— Exercise prompt —
Only those lines in the data below from the line containing "Ga 6.692 1.091 10.553" through the line containing "Relaxed structures: Ta3VO10", both included, should be restated word for word.

Records excerpted from a collection
- Opening Delimiter -

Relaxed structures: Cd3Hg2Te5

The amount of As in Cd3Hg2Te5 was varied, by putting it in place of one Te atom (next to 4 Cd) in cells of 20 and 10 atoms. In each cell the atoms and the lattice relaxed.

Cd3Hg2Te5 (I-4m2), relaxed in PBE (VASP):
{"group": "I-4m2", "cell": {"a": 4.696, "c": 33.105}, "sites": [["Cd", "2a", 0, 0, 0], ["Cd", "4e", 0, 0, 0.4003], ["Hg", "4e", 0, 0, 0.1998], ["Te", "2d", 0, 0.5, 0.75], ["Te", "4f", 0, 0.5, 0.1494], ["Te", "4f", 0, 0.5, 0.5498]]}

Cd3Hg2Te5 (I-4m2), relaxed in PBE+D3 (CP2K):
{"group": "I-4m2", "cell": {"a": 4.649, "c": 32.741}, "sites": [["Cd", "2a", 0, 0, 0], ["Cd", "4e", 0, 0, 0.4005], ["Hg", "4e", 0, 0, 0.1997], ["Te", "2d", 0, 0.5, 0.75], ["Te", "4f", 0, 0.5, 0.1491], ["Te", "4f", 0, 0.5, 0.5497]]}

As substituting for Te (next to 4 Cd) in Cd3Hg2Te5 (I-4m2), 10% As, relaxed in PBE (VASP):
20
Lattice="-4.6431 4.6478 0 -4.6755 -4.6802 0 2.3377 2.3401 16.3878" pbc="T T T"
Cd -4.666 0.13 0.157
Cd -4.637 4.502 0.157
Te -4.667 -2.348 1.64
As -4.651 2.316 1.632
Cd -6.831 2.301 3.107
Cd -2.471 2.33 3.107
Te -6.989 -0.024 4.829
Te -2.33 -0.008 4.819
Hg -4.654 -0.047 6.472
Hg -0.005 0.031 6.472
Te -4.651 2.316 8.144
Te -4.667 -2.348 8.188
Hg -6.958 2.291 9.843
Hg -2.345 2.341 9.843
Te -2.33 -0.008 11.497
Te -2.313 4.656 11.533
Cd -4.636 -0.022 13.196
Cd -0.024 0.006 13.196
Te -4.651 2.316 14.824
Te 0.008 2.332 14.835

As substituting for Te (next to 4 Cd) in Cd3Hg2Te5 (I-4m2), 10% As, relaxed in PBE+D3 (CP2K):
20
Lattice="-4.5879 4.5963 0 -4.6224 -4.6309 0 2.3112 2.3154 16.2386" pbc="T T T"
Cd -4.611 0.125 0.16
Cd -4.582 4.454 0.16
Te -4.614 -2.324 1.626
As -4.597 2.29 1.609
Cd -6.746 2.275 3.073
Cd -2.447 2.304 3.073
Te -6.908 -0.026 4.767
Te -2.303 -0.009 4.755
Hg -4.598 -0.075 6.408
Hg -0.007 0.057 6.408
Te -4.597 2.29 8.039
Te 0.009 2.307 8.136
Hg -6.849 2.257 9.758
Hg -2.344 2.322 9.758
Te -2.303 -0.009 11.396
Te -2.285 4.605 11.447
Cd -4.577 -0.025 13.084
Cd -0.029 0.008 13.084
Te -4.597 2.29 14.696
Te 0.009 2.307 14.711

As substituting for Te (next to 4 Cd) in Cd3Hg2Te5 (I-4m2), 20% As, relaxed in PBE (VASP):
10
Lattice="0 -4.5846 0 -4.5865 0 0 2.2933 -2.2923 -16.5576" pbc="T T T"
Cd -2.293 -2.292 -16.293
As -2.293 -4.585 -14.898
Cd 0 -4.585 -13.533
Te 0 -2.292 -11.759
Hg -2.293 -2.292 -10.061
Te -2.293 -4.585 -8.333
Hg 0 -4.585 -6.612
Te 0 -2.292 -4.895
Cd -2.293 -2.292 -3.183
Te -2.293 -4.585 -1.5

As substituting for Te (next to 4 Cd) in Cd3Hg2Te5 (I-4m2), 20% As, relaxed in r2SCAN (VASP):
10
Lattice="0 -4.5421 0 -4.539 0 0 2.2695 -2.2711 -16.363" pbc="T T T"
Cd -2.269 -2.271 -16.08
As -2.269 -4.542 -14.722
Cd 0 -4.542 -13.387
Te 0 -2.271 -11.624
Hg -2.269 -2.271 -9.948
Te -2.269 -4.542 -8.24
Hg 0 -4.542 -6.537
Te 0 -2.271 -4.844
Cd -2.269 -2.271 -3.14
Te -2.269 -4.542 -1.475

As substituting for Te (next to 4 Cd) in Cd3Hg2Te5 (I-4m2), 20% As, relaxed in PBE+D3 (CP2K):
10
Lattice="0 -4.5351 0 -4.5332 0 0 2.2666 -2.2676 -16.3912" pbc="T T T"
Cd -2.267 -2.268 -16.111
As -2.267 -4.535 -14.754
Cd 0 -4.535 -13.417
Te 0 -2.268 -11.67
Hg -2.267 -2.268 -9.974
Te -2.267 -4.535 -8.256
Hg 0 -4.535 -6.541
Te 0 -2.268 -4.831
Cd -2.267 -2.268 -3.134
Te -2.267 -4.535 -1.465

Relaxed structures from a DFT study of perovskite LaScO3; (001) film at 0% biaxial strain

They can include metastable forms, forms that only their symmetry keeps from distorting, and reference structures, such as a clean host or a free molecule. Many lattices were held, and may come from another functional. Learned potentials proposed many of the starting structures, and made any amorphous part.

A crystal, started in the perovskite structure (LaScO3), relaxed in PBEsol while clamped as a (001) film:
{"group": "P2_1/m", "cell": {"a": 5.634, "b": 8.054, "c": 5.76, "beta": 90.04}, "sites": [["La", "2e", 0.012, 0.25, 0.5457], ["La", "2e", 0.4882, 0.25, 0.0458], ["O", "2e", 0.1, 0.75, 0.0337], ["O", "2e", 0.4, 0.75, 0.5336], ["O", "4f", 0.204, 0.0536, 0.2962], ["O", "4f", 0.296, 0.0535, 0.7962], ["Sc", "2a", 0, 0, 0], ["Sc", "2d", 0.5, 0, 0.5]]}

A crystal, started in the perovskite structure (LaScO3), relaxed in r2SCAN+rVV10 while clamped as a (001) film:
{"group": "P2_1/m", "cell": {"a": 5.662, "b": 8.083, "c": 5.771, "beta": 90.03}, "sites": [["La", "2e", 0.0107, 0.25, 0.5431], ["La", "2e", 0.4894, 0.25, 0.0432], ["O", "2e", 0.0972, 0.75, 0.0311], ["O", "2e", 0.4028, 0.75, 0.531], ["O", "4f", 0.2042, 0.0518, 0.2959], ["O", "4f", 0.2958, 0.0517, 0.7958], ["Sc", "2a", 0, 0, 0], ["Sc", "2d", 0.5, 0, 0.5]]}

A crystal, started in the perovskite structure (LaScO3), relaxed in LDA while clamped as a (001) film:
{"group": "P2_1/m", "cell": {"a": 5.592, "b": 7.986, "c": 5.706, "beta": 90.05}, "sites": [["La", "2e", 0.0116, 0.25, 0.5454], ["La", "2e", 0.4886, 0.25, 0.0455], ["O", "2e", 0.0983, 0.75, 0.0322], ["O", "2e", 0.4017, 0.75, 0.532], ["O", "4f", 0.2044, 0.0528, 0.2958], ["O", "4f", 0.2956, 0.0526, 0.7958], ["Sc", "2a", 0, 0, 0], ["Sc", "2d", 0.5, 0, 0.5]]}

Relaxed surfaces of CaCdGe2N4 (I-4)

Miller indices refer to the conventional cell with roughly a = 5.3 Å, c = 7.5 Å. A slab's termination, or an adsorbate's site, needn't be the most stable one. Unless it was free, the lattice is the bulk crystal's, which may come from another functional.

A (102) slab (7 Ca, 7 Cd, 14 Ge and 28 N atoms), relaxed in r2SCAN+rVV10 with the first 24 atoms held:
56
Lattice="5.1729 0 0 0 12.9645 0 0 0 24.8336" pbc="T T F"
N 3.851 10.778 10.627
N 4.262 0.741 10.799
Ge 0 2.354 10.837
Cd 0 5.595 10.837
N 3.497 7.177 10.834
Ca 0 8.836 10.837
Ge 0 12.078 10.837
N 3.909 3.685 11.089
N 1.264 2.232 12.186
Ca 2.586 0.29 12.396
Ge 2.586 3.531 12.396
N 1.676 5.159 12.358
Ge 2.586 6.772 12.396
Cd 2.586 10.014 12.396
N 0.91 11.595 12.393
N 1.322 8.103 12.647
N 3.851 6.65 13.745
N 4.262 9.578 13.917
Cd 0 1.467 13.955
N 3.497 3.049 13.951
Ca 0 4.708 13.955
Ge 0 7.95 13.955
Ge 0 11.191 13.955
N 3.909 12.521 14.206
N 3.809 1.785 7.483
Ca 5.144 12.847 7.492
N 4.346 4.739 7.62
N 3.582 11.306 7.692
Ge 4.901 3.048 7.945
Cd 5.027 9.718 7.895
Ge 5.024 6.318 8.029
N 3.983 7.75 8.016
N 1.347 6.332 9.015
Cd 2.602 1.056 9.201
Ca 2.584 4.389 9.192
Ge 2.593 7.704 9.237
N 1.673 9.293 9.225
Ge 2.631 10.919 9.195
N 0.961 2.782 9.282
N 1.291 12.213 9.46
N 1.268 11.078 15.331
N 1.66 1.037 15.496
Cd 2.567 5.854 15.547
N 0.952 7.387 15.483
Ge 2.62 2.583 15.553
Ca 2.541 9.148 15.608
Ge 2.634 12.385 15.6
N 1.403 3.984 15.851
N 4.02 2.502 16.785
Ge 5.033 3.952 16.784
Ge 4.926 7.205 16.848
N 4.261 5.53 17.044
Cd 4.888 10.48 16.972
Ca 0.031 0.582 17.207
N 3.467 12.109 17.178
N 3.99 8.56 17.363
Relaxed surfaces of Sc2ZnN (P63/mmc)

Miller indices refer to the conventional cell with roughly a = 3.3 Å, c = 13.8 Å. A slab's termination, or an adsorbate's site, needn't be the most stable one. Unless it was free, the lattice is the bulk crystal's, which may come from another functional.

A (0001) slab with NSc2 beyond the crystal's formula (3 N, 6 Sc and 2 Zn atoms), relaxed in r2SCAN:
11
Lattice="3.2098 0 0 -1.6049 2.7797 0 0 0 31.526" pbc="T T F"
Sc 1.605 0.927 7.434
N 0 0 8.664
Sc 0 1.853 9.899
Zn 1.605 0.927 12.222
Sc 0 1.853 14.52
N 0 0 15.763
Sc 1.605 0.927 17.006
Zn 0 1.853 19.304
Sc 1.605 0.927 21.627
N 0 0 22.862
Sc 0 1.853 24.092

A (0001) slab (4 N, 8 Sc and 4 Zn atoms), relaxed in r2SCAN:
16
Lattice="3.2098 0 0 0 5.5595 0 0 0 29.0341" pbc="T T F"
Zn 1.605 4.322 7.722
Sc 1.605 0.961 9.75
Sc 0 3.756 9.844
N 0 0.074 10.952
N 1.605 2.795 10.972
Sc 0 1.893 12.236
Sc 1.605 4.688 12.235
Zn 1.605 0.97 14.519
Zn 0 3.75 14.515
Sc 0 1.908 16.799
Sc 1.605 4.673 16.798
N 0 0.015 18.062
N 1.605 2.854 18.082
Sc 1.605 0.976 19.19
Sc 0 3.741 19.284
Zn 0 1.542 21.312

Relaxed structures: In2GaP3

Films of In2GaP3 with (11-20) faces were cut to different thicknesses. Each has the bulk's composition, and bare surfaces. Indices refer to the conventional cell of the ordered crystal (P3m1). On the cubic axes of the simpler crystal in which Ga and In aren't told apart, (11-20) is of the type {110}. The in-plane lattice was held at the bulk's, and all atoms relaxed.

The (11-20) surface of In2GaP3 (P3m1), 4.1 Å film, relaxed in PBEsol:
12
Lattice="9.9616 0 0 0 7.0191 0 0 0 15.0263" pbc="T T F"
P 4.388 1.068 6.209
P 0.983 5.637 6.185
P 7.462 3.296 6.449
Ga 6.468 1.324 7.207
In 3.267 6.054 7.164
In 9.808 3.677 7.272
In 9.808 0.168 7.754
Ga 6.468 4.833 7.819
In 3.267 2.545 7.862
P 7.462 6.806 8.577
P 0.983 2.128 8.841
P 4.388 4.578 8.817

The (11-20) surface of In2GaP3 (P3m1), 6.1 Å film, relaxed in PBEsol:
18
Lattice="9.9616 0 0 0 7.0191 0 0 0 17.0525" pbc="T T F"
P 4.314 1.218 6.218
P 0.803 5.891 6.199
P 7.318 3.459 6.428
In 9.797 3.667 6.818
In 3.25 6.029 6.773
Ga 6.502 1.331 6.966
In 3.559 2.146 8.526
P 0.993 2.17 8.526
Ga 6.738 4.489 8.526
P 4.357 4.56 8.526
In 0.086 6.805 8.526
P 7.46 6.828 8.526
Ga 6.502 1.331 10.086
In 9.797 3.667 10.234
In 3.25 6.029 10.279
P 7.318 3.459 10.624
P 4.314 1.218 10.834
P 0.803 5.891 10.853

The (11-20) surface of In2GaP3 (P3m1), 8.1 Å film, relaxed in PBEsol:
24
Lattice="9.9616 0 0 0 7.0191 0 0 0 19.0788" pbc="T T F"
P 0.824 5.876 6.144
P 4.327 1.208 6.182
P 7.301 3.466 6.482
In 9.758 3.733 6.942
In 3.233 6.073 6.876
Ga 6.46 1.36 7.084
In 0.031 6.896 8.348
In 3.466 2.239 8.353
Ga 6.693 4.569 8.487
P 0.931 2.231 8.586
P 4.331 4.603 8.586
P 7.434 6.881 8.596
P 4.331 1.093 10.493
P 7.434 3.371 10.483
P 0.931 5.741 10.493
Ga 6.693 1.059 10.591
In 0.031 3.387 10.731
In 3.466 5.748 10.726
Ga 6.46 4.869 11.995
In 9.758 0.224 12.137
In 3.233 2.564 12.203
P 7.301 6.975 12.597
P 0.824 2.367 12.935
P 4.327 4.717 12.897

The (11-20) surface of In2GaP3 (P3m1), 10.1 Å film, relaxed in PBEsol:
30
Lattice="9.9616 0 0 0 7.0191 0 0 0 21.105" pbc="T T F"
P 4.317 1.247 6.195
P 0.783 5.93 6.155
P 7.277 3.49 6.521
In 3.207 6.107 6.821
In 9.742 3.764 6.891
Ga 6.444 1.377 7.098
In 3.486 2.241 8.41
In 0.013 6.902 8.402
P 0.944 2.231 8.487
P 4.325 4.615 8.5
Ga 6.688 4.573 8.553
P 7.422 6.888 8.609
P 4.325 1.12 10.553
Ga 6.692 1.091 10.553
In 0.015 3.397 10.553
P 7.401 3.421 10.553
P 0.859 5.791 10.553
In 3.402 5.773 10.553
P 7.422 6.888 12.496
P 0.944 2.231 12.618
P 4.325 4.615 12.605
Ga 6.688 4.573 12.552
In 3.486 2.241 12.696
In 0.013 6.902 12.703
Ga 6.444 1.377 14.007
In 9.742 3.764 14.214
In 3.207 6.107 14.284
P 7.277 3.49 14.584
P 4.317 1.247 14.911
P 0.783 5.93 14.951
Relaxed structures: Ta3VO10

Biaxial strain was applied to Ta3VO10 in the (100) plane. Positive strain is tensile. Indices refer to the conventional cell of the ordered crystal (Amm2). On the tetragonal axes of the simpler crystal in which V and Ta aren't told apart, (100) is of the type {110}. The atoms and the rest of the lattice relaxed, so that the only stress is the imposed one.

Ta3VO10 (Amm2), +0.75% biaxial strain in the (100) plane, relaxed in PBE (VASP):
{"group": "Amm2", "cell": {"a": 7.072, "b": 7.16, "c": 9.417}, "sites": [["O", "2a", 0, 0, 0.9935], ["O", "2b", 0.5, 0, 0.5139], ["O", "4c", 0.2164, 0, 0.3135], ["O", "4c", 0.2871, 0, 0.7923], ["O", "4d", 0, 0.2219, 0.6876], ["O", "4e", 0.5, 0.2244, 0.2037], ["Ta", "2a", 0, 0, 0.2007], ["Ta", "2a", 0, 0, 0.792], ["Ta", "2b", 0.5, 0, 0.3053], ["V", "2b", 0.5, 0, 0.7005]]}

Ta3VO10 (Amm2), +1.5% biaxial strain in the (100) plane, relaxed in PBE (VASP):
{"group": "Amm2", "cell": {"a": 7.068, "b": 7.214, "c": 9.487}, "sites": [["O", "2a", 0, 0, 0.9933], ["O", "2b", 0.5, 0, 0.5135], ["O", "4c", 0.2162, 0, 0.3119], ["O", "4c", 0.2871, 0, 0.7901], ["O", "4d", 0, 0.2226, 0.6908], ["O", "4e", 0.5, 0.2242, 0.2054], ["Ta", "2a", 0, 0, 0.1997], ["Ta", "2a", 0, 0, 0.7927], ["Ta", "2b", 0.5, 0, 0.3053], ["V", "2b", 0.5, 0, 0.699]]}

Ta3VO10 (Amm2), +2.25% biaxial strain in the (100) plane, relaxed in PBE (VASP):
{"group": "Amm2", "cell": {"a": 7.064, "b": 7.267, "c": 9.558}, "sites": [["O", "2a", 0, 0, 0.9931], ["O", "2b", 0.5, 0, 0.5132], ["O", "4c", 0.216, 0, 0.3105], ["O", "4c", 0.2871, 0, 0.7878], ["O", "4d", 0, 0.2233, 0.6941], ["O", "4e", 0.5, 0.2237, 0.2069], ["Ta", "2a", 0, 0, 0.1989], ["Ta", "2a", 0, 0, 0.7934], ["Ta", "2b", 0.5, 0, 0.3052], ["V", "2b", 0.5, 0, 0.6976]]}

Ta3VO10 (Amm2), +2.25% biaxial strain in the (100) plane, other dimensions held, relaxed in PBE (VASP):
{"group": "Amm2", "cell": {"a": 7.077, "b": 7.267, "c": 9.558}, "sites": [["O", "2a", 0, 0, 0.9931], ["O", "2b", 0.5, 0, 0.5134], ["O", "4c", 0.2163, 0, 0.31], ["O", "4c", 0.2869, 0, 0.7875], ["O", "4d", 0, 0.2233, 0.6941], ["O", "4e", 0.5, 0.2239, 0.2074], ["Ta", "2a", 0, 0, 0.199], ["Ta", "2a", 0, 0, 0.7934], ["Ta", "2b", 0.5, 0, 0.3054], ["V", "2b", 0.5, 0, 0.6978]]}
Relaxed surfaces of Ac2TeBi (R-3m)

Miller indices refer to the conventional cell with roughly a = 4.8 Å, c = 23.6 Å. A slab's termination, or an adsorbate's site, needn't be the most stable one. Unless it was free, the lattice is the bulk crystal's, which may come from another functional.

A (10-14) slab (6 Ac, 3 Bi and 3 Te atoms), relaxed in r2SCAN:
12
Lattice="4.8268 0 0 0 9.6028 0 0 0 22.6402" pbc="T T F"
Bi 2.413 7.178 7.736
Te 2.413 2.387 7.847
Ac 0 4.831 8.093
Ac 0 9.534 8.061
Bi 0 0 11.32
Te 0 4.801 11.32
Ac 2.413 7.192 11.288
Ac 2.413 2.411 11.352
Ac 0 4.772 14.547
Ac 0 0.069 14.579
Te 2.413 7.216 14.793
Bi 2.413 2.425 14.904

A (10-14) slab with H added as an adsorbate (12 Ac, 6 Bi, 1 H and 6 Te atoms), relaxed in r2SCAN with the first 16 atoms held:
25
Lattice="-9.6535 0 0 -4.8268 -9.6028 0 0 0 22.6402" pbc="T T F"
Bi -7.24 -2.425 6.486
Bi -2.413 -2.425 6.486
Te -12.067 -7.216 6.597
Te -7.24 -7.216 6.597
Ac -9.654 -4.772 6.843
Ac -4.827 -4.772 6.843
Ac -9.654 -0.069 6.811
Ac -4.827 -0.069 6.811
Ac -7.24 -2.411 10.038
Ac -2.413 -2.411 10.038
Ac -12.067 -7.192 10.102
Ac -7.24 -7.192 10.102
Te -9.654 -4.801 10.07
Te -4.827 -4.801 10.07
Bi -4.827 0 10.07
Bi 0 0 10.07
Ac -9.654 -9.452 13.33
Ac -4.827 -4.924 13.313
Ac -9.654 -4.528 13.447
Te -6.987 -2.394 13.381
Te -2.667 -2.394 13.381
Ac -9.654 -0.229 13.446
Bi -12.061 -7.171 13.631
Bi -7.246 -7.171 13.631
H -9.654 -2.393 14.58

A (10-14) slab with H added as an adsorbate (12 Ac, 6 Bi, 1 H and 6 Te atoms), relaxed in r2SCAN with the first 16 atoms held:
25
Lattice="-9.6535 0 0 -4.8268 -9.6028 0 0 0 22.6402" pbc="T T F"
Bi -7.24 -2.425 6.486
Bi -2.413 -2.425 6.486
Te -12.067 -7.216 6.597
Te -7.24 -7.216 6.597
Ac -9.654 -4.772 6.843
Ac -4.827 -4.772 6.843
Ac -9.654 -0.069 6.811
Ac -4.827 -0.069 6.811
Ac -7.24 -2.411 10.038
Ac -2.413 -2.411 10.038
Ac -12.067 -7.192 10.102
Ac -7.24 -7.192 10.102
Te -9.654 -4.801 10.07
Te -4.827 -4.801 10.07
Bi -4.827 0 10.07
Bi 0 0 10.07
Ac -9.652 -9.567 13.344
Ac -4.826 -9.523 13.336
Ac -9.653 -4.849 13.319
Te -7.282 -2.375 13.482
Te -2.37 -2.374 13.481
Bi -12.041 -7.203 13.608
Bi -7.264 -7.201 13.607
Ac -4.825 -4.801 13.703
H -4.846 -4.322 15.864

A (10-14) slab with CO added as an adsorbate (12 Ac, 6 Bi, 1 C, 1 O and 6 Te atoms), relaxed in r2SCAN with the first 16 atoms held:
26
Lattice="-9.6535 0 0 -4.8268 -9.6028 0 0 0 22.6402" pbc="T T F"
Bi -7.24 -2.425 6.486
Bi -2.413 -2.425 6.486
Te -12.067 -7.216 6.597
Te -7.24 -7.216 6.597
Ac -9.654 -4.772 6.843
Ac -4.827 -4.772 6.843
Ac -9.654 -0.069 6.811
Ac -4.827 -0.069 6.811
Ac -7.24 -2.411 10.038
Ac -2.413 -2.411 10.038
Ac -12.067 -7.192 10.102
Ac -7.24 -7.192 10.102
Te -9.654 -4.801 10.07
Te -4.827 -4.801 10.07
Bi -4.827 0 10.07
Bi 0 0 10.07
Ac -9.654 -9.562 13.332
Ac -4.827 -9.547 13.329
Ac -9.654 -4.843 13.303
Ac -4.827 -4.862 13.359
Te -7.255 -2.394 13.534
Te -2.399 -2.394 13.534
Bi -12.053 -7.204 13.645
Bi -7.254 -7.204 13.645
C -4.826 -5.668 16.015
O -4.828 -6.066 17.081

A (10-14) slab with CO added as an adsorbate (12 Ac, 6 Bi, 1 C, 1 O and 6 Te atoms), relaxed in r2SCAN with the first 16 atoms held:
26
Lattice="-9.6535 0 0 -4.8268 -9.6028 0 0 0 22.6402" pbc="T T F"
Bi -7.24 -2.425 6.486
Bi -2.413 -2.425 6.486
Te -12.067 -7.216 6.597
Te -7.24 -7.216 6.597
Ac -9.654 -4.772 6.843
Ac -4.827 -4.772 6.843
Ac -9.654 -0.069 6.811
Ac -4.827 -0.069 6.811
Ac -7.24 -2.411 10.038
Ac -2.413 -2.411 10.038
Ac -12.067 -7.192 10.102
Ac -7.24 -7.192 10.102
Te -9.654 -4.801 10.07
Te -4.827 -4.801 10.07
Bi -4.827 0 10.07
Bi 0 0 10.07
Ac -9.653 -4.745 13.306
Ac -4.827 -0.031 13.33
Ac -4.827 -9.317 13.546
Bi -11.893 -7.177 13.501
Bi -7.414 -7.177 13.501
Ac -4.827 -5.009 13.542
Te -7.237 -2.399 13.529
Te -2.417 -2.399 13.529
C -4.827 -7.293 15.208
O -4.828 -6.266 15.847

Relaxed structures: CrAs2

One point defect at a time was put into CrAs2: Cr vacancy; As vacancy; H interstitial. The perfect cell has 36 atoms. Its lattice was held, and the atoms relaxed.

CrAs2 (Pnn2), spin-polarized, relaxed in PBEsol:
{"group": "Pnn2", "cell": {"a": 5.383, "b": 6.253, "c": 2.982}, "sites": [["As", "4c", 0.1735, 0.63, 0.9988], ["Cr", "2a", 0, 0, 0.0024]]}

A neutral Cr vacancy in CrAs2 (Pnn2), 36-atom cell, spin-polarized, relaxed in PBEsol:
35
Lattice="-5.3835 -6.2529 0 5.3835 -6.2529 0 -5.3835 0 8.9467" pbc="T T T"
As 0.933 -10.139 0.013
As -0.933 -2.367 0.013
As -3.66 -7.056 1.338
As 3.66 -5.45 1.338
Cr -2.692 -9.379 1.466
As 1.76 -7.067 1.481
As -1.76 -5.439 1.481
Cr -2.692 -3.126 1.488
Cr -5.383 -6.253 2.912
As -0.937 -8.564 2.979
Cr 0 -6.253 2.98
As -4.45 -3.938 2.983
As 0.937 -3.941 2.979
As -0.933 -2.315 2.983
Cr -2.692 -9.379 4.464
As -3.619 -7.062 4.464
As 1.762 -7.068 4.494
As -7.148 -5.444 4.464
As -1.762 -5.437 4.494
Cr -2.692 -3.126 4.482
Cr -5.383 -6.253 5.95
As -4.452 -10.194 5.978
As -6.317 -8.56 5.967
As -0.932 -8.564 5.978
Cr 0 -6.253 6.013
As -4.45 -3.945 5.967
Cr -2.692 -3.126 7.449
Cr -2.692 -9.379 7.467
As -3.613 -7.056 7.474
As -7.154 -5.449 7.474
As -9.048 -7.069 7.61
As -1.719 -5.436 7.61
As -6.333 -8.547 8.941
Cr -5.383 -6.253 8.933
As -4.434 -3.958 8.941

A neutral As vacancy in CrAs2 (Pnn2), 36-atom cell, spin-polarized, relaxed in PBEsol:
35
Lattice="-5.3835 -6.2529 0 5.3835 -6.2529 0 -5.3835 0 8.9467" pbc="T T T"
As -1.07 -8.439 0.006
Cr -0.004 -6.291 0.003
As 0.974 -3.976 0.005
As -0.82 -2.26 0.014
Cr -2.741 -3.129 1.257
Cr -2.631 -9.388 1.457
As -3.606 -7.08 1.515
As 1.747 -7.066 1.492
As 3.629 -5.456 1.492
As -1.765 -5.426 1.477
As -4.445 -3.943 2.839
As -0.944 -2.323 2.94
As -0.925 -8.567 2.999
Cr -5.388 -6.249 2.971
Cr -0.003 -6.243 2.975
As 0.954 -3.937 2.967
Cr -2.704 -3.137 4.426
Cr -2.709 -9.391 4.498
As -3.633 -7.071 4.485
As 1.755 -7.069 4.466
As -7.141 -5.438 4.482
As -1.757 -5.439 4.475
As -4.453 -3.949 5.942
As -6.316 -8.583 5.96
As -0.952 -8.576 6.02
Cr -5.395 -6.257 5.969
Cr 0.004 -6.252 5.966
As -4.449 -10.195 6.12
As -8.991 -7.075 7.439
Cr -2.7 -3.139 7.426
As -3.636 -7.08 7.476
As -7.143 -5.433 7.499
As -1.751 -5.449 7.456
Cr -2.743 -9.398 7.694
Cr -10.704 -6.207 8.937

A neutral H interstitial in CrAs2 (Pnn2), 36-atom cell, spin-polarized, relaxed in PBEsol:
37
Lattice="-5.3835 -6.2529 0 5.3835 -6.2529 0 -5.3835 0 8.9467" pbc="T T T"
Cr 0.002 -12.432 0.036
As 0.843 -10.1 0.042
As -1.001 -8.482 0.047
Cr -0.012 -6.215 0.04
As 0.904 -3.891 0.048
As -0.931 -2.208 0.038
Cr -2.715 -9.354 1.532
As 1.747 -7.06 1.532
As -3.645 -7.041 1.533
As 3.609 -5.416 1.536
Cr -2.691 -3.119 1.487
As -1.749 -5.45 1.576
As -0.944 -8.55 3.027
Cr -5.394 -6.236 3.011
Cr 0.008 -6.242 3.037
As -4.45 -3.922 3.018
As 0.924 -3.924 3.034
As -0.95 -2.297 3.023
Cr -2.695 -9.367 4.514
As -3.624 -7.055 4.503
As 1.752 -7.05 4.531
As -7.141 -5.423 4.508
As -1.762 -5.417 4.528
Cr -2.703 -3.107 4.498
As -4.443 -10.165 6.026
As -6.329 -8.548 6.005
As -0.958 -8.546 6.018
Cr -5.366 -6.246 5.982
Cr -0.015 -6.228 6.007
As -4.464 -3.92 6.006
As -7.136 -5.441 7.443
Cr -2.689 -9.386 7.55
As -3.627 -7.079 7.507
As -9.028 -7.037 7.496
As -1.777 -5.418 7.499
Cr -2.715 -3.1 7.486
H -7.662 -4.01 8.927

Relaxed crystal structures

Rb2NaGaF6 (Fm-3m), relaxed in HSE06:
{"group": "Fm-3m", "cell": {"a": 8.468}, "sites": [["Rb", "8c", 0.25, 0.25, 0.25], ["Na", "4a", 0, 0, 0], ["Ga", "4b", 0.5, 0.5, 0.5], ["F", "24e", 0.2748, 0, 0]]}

- Closing Delimiter -

— Answer to the exercise —
Ga 6.692 1.091 10.553
In 0.015 3.397 10.553
P 7.401 3.421 10.553
P 0.859 5.791 10.553
In 3.402 5.773 10.553
P 7.422 6.888 12.496
P 0.944 2.231 12.618
P 4.325 4.615 12.605
Ga 6.688 4.573 12.552
In 3.486 2.241 12.696
In 0.013 6.902 12.703
Ga 6.444 1.377 14.007
In 9.742 3.764 14.214
In 3.207 6.107 14.284
P 7.277 3.49 14.584
P 4.317 1.247 14.911
P 0.783 5.93 14.951
Relaxed structures: Ta3VO10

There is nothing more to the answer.